__EXTRACT PROVIDED__.

4.2. Subdivisions and Combinations. If, at any time during the Exercise Period, the Company subdivides its outstanding Common Units into a greater number of Common Units, the Exercise Price in effect immediately prior to such subdivision will be proportionately reduced and, if the outstanding Common Units of the Company are combined into a smaller number of Common Units, the Exercise Price in effect immediately prior to such combination will be proportionately increased.
4.3. Reorganization or Reclassification. If any capital reorganization or reclassification of the Company (other than a capital reorganization or reclassification that constitutes a Change of Control) is effected in such a way that holders of Common Units are entitled to receive membership interests, stock, securities, cash or other property with respect to or in exchange for Common Units, then, as a condition to such reorganization or reclassification, adequate provision is to be made whereby the Holder of this Warrant has the right to acquire and receive upon exercise of this Warrant such membership interests, stock, securities, cash or other property that a holder of the Common Units deliverable upon exercise of this Warrant would have been entitled to receive in such reorganization or reclassification if this Warrant had been exercised immediately before such reorganization or reclassification. The foregoing provisions will similarly apply to successive reorganizations or reclassifications and to the membership interests, stock, securities or other property that are at the time receivable upon the exercise of this Warrant. In all events, appropriate adjustments (as reasonably determined by the Board of Directors of the Company) are to be made in the application of the provisions of this Warrant with respect to the rights and interests of the Holder after the transaction, to the end that the provisions of this Warrant will be applicable after that event, as near as reasonably may be, in relation to the membership interests, stock, securities or other property deliverable after that event upon exercise of this Warrant.
4.4. Adjustment by Board of Directors. If any event occurs as to which, in the reasonable opinion of the Board of Directors of the Company, the provisions of this Article IV are not strictly applicable or if strictly applicable would not fairly protect the rights of the Holder of this Warrant in accordance with the essential intent and principles of such provisions, then the Board of Directors may make such adjustment in the application of such provisions, in accordance with such essential intent and principles, as it reasonably deems appropriate so as to protect such rights, but in no event will any adjustment have the effect of increasing the Exercise Price as otherwise determined pursuant to any of the provisions of this Article IV except in the case of a combination of a type contemplated in Section 4.2 and then in no event to an amount larger than the Exercise Price as provided in Section 4.2.

__EXERCISE A__. According to the warrant excerpt, how is the Exercise Price in effect immediately prior to a combination of the outstanding Common Units into a smaller number changed?
__EXERCISE B__. List the headings of all the numbered sections in the warrant excerpt, together with their numbers.

__SUPPLIED DATA__.
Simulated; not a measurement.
{"formula": "BaZn(SeO4)2", "space_group": "R-3", "property": "lattice thermal conductivity", "of": {"temperature_K": 300}, "method": {"name": "the phonons' Boltzmann equation with three-phonon, four-phonon and isotope scattering, and wave-like tunnelling between branches, on forces from r²SCAN", "program": "The DFT code, phono3py 4.13 and FourPhonon 1.3, with our own scripts for the force constants", "known_error": "In our test of r²SCAN near 300 K on 44 crystals that are bonded in three dimensions, it lay typically 13% above single crystals' measured values and 50% above polycrystals', and one in ten was off by a factor of 2."}, "notes": ["The crystal is taken as perfectly ordered, and any mixing of its elements on one kind of site, as in a solid solution, would usually lower the conductivity, and greatly if their masses differ widely.", "The conductivity is a mean over directions, for the perfect lattice as it is at 0 K, whether or not that survives to this temperature.", "The force constants were fitted to the forces in 118 randomly displaced supercells, with Born charges found by perturbation theory with r²SCAN.", "The strongest bonds set the cubic forces' share, which says little of a loosely held atom.", "The carriers' medians are weighted by the heat that each mode carries, and that of the free path needn't be the product of the other two. These medians follow whichever modes still carry the heat, so more scattering can raise them.", "Branches are counted from the lowest at each wavevector.", "The phonons' mesh has 729 wavevectors, and a listed mode's share of the heat is that of all its equivalent wavevectors together. The modes nearest Γ also stand for the longer waves that the mesh misses, so their shares, and those of the lowest frequencies, depend on the mesh.", "Tunnelling between branches is in the conductivity, and is left out of the shares of the heat and of the medians.", "An element's sites are numbered in the order in which the structure lists them.", "Wavevectors q are in the reciprocal axes of the conventional cell.", "The remaining notes are on the crystal's structure and ground state.", "The gap in r²SCAN is typically 20 to 30% too narrow, by our tests."], "values": {"conductivity_W_per_m_K": 2.0, "conductivity_by_axis_W_per_m_K": {"a": 2.2, "b": 2.2, "c": 1.5}, "isotopically_pure_conductivity_W_per_m_K": 2.0, "conductivity_in_100_nm_grains_W_per_m_K": 1.7, "conductivity_by_axis_within_one_100_nm_grain_W_per_m_K": {"a": 1.9, "b": 1.9, "c": 1.3}, "frequency_below_which_heat_is_carried_in_100_nm_grains_cm-1": {"50%": 62, "90%": 168}, "percent_of_heat_by_the_lowest_three_branches_in_100_nm_grains": 59, "lattice_thermal_diffusivity_mm2_per_s": 0.88, "isochoric_heat_capacity_MJ_per_m3_K": 2.25, "heat_carriers": {"median_free_path_nm": 10, "median_speed_km_per_s": 2.1, "median_lifetime_ps": 4.1, "percent_of_heat_capacity_that_carries_half_the_heat": 1.3}, "frequency_below_which_heat_is_carried_cm-1": {"50%": 50, "90%": 157}, "percent_of_heat_by_frequency_cm-1": {"0 to 25": 19, "25 to 50": 31, "50 to 75": 16, "75 to 100": 11, "100 to 125": 7, "125 to 150": 5, "150 to 175": 4, "175 to 200": 2, "200 to 225": 0, "over 225": 5}, "percent_of_heat_by_branch": {"1": 21, "2": 21, "3": 23, "4": 6, "5": 5, "6": 5, "7 to 36": 19}, "modes_that_carry_the_most_heat": [{"branch": 3, "at": "q = (1/9, 0, 0)", "equivalent_wavevectors": 6, "frequency_cm-1": 40, "speed_km_per_s": 4.6, "lifetime_ps": 8.7, "percent_of_heat": 4.7}, {"branch": 3, "at": "q = (0, 1/9, 1/3)", "equivalent_wavevectors": 6, "frequency_cm-1": 42, "speed_km_per_s": 4.1, "lifetime_ps": 12, "percent_of_heat": 4.1}, {"branch": 2, "at": "q = (1/9, 0, 0)", "equivalent_wavevectors": 6, "frequency_cm-1": 23, "speed_km_per_s": 2.8, "lifetime_ps": 17, "percent_of_heat": 3.3}, {"branch": 2, "at": "q = (1/9, 0, 1/3)", "equivalent_wavevectors": 6, "frequency_cm-1": 22, "speed_km_per_s": 2.3, "lifetime_ps": 29, "percent_of_heat": 3.1}, {"branch": 1, "at": "q = (1/9, 0, 0)", "equivalent_wavevectors": 6, "frequency_cm-1": 21, "speed_km_per_s": 2.6, "lifetime_ps": 17, "percent_of_heat": 2.9}, {"branch": 1, "at": "q = (1/9, 0, 1/3)", "equivalent_wavevectors": 6, "frequency_cm-1": 20, "speed_km_per_s": 2.0, "lifetime_ps": 34, "percent_of_heat": 2.8}, {"branch": 3, "at": "q = (0, 0, 1/3)", "equivalent_wavevectors": 2, "frequency_cm-1": 18, "speed_km_per_s": 3.6, "lifetime_ps": 45, "percent_of_heat": 2.6}, {"branch": 3, "at": "q = (1/9, 0, 1/3)", "equivalent_wavevectors": 6, "frequency_cm-1": 47, "speed_km_per_s": 4.5, "lifetime_ps": 4.6, "percent_of_heat": 2.0}], "heat_capacity_weighted_anharmonic_linewidth_percent_of_frequency": 3.3, "cubic_forces_at_classical_thermal_displacements_percent_of_harmonic": 15, "four_phonon_percent_of_heat_carrying_phonons_scattering": 10, "tunnelling_percent_of_conductivity": 16}, "structure": {"cell": {"a": 5.031, "c": 22.607}, "sites": [["Ba", "3a", 0, 0, 0], ["Zn", "3b", 0, 0, 0.5], ["Se", "6c", 0, 0, 0.2415], ["O", "6c", 0, 0, 0.3146], ["O", "18f", 0.013, 0.3567, 0.8882]], "relaxed_in": "r²SCAN", "starting_structure": "a calculated one from the Alexandria database"}, "ground_state": {"method": "r²SCAN", "program": "dft", "energy_above_hull_meV_per_atom": 23, "magnetic_order": "none"}, "notes_on_the_results": {"notes": ["The conductivity would be 10% higher without four-phonon scattering, and 1% higher in the relaxation-time approximation.", "Our own correction for the longest sound waves, which phono3py's mesh samples poorly, gives 10% of the conductivity.", "The grains' walls are taken to scatter every phonon. The conductivity in grains includes 0.31 W/(m K) of tunnelling, which was calculated again with the walls' scattering added to the modes' widths. The values by axis within one grain include tunnelling.", "Tunnelling isn't calculated again for the mean values without four-phonon scattering and with one isotope of each element, but is held at 0.31 W/(m K).", "By the fitted force constants, the lowest optical mode at Γ is 86 cm⁻¹, moving the atoms mostly perpendicular to c, with 63% of its kinetic energy on Ba, 17% on O (16% on O2) and 12% on Zn; and the lowest mode of the waves that double the cell, at q = (0, 1/2, 1), is 49 cm⁻¹, moving the atoms mostly along c, with 66% of its kinetic energy on Ba, 14% on Se and 13% on O. A mode can be low because its atoms are heavy, so these shares needn't show which atom is held most loosely.", "A separate calculation of its harmonic spectrum, by frozen waves, found no imaginary mode at its own wavevectors."]}, "run_times": {"this_property": ["Drawing of randomly displaced supercells: 1 s on 4 vCPUs (AMD EPYC).", "r²SCAN single point, 82 runs: from 11 s (36 atoms, 2×2×2 k-mesh) to 26 s (48 atoms, 2×2×2 k-mesh) on 4 vCPUs (AMD EPYC), summing to 24 min.", "r²SCAN single point, 40 runs (60 atoms): from 5 s (6 k-points) to 13 s (2×2×2 k-mesh) on 16 vCPUs (AMD EPYC), summing to 6.1 min.", "r²SCAN DFPT permittivity and Born charges with their ground state (12 atoms, 64 k-points, further k-points of its own for the field's response): 12 s on 16 vCPUs (AMD EPYC).", "phono3py and FourPhonon, phonon Boltzmann transport with three-phonon scattering and randomly sampled four-phonon processes, after a fit of force constants to given forces (12 atoms, 729 three-phonon q-points): 4.8 min on 16 vCPUs (AMD EPYC).", "Together these used 4.6 vCPU-hours."]}}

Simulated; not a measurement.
{"series": "Wet etching by H₂O₂ with F⁻, as an oxidant, with 3 further water molecules: M(OH)₂ with two M′H₃ groups, one of which leaves", "what_changes": "the elements M and M′", "about": "These values are gathered from the members' own records, and the series may have further members that aren't given here. A pair of members is compared in the methods that have both. The methods disagree on it if two put it in opposite orders, each by more than any stated margin, and it's otherwise too close to tell if one is within that margin. Signs are counted likewise. A percentage is null where the mean size is within the margin. Agreement between methods doesn't show that they're right.", "quantities": [{"quantity": "the free-energy barrier at 25 °C, in kJ/mol, as the largest rise from the separate reactants, their complex or an intermediate", "methods_and_checks": ["Each cluster is a free molecule, whose name gives the bond that breaks after a dash, or as atoms 1 and 2 of its SMILES, and one step's rate isn't a film's etch rate. The functionals' values are def2-TZVPD single points by PySCF 2.15.1, in SMD water unless another continuum is named, on B3LYP-D4's structures, which a learned potential proposed, and with B3LYP-D4's vibrations. Any CCSD(T) is Psi4 1.11's DLPNO, with MP2's correction to the basis limit and ωB97M-V's solvation. The separate reactants are the cluster alone, and the etchant with its waters, each at 1 mol/L but for water, which is pure. These calculations missed their check against measurements. ωB97M-V's barriers are 14 kJ/mol (18%) off on average for molecules in water, and order 50 of 53 clearly different pairs rightly, but its differences are about as far off as the measured ones are large. Against films' etch rates it's 29 kJ/mol (31%) off for Si, Ge and their compounds, and 41 (51%) too low for metals' oxides. It orders only 25 of 35 clear pairs of films rightly, and wrongly makes nitride faster than silica in dilute HF, and Ge slower than Si in H₂O₂.", "In our oxidations by peroxides, ωB97M-V is on average 16 kJ/mol (about 16% of the barrier) above CCSD(T) at 38 highest saddles whose O–O is over 1.7 Å, by up to 31, but only 1 (about 2%) above at 94 shorter ones. So a barrier with a long O–O is probably too high, and its choice between two mechanisms with unlike O–O lengths is unreliable.", "The etchant's parts start together, and the cost of bringing them together from a dilute bath is left out."], "members": [{"member": "Si(SiH₃)(OH)₂–SiH₃", "note": "Oxidation in several steps. Its zero leaves out the coming together of F⁻ and H₂O₂ from a dilute bath, whose free energy is +11 kJ/mol by ωB97M-V at 1 mol/L, from three waters round each.", "ωB97M-V": 58.6, "PBE0-D3(BJ)": 53.5, "r²SCAN-D4": 44.5, "LC-ωPBE-D3(BJ)": 79.1, "ωB97M-V in C-PCM": 49.0}, {"member": "Si(GeH₃)(OH)₂–GeH₃", "note": "Oxidation in several steps. Its zero leaves out the coming together of F⁻ and H₂O₂ from a dilute bath, whose free energy is +11 kJ/mol by ωB97M-V at 1 mol/L, from three waters round each. Its record lists a doubt.", "ωB97M-V": 51.0, "PBE0-D3(BJ)": 47.8, "r²SCAN-D4": 32.3, "LC-ωPBE-D3(BJ)": 91.1, "ωB97M-V in C-PCM": 48.8}, {"member": "Ge(SiH₃)(OH)₂–SiH₃", "note": "Oxidation in several steps. Its zero leaves out the coming together of F⁻ and H₂O₂ from a dilute bath, whose free energy is +11 kJ/mol by ωB97M-V at 1 mol/L, from three waters round each.", "ωB97M-V": 69.4, "PBE0-D3(BJ)": 67.1, "r²SCAN-D4": 55.9, "LC-ωPBE-D3(BJ)": 108.5, "ωB97M-V in C-PCM": 70.2}], "agreement": {"margin": 4.0, "all methods": {"on_each_member's_sign": {"agree": 3, "disagree": 0}, "on_each_pair's_order": {"agree": 2, "disagree": 1}}, "PBE0-D3(BJ) against ωB97M-V": {"on_each_member's_sign": {"agree": 3, "disagree": 0}, "on_each_pair's_order": {"agree": 3, "disagree": 0}, "mean_difference": -3.53, "mean_absolute_difference_as_percent_of_the_mean_size": 5.9, "mean_absolute_difference_in_changes_between_members_as_percent_of_their_mean_size": 15.2}, "r²SCAN-D4 against ωB97M-V": {"on_each_member's_sign": {"agree": 3, "disagree": 0}, "on_each_pair's_order": {"agree": 3, "disagree": 0}, "mean_difference": -15.4, "mean_absolute_difference_as_percent_of_the_mean_size": 25.9, "mean_absolute_difference_in_changes_between_members_as_percent_of_their_mean_size": 28.3}, "LC-ωPBE-D3(BJ) against ωB97M-V": {"on_each_member's_sign": {"agree": 3, "disagree": 0}, "on_each_pair's_order": {"agree": 2, "disagree": 1}, "mean_difference": 33.2, "mean_absolute_difference_as_percent_of_the_mean_size": 55.7, "mean_absolute_difference_in_changes_between_members_as_percent_of_their_mean_size": 106.5}, "ωB97M-V in C-PCM against ωB97M-V": {"on_each_member's_sign": {"agree": 3, "disagree": 0}, "on_each_pair's_order": {"agree": 2, "disagree": 0, "too_close_to_tell": 1}, "mean_difference": -3.67, "mean_absolute_difference_as_percent_of_the_mean_size": 7.0, "mean_absolute_difference_in_changes_between_members_as_percent_of_their_mean_size": 56.5}}}, {"quantity": "the path's highest free energy above the separate reactants at 25 °C, in kJ/mol", "methods_and_checks": ["Each cluster is a free molecule, whose name gives the bond that breaks after a dash, or as atoms 1 and 2 of its SMILES, and one step's rate isn't a film's etch rate. The functionals' values are def2-TZVPD single points by PySCF 2.15.1, in SMD water unless another continuum is named, on B3LYP-D4's structures, which a learned potential proposed, and with B3LYP-D4's vibrations. Any CCSD(T) is Psi4 1.11's DLPNO, with MP2's correction to the basis limit and ωB97M-V's solvation. The separate reactants are the cluster alone, and the etchant with its waters, each at 1 mol/L but for water, which is pure. These calculations missed their check against measurements. ωB97M-V's barriers are 14 kJ/mol (18%) off on average for molecules in water, and order 50 of 53 clearly different pairs rightly, but its differences are about as far off as the measured ones are large. Against films' etch rates it's 29 kJ/mol (31%) off for Si, Ge and their compounds, and 41 (51%) too low for metals' oxides. It orders only 25 of 35 clear pairs of films rightly, and wrongly makes nitride faster than silica in dilute HF, and Ge slower than Si in H₂O₂.", "In our oxidations by peroxides, ωB97M-V is on average 16 kJ/mol (about 16% of the barrier) above CCSD(T) at 38 highest saddles whose O–O is over 1.7 Å, by up to 31, but only 1 (about 2%) above at 94 shorter ones. So a barrier with a long O–O is probably too high, and its choice between two mechanisms with unlike O–O lengths is unreliable.", "The etchant's parts start together, and the cost of bringing them together from a dilute bath is left out."], "members": [{"member": "Si(SiH₃)(OH)₂–SiH₃", "ωB97M-V": 58.6, "PBE0-D3(BJ)": 53.5, "r²SCAN-D4": 44.5, "LC-ωPBE-D3(BJ)": 79.1, "ωB97M-V in C-PCM": 49.0}, {"member": "Si(GeH₃)(OH)₂–GeH₃", "ωB97M-V": 49.2, "PBE0-D3(BJ)": 47.2, "r²SCAN-D4": 30.1, "LC-ωPBE-D3(BJ)": 91.1, "ωB97M-V in C-PCM": 42.1}, {"member": "Ge(SiH₃)(OH)₂–SiH₃", "ωB97M-V": 69.2, "PBE0-D3(BJ)": 67.1, "r²SCAN-D4": 55.9, "LC-ωPBE-D3(BJ)": 108.5, "ωB97M-V in C-PCM": 61.1}], "agreement": {"margin": 4.0, "all methods": {"on_each_member's_sign": {"agree": 3, "disagree": 0}, "on_each_pair's_order": {"agree": 2, "disagree": 1}}, "PBE0-D3(BJ) against ωB97M-V": {"on_each_member's_sign": {"agree": 3, "disagree": 0}, "on_each_pair's_order": {"agree": 3, "disagree": 0}, "mean_difference": -3.07, "mean_absolute_difference_as_percent_of_the_mean_size": 5.2, "mean_absolute_difference_in_changes_between_members_as_percent_of_their_mean_size": 15.5}, "r²SCAN-D4 against ωB97M-V": {"on_each_member's_sign": {"agree": 3, "disagree": 0}, "on_each_pair's_order": {"agree": 3, "disagree": 0}, "mean_difference": -15.5, "mean_absolute_difference_as_percent_of_the_mean_size": 26.3, "mean_absolute_difference_in_changes_between_members_as_percent_of_their_mean_size": 29.0}, "LC-ωPBE-D3(BJ) against ωB97M-V": {"on_each_member's_sign": {"agree": 3, "disagree": 0}, "on_each_pair's_order": {"agree": 2, "disagree": 1}, "mean_difference": 33.9, "mean_absolute_difference_as_percent_of_the_mean_size": 57.5, "mean_absolute_difference_in_changes_between_members_as_percent_of_their_mean_size": 107.0}, "ωB97M-V in C-PCM against ωB97M-V": {"on_each_member's_sign": {"agree": 3, "disagree": 0}, "on_each_pair's_order": {"agree": 3, "disagree": 0}, "mean_difference": -8.27, "mean_absolute_difference_as_percent_of_the_mean_size": 14.0, "mean_absolute_difference_in_changes_between_members_as_percent_of_their_mean_size": 12.5}}}]}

__TASK ANSWER A__. It is proportionately increased.

__TASK ANSWER B__.
4.2. Subdivisions and Combinations
4.3. Reorganization or Reclassification
4.4. Adjustment by Board of Directors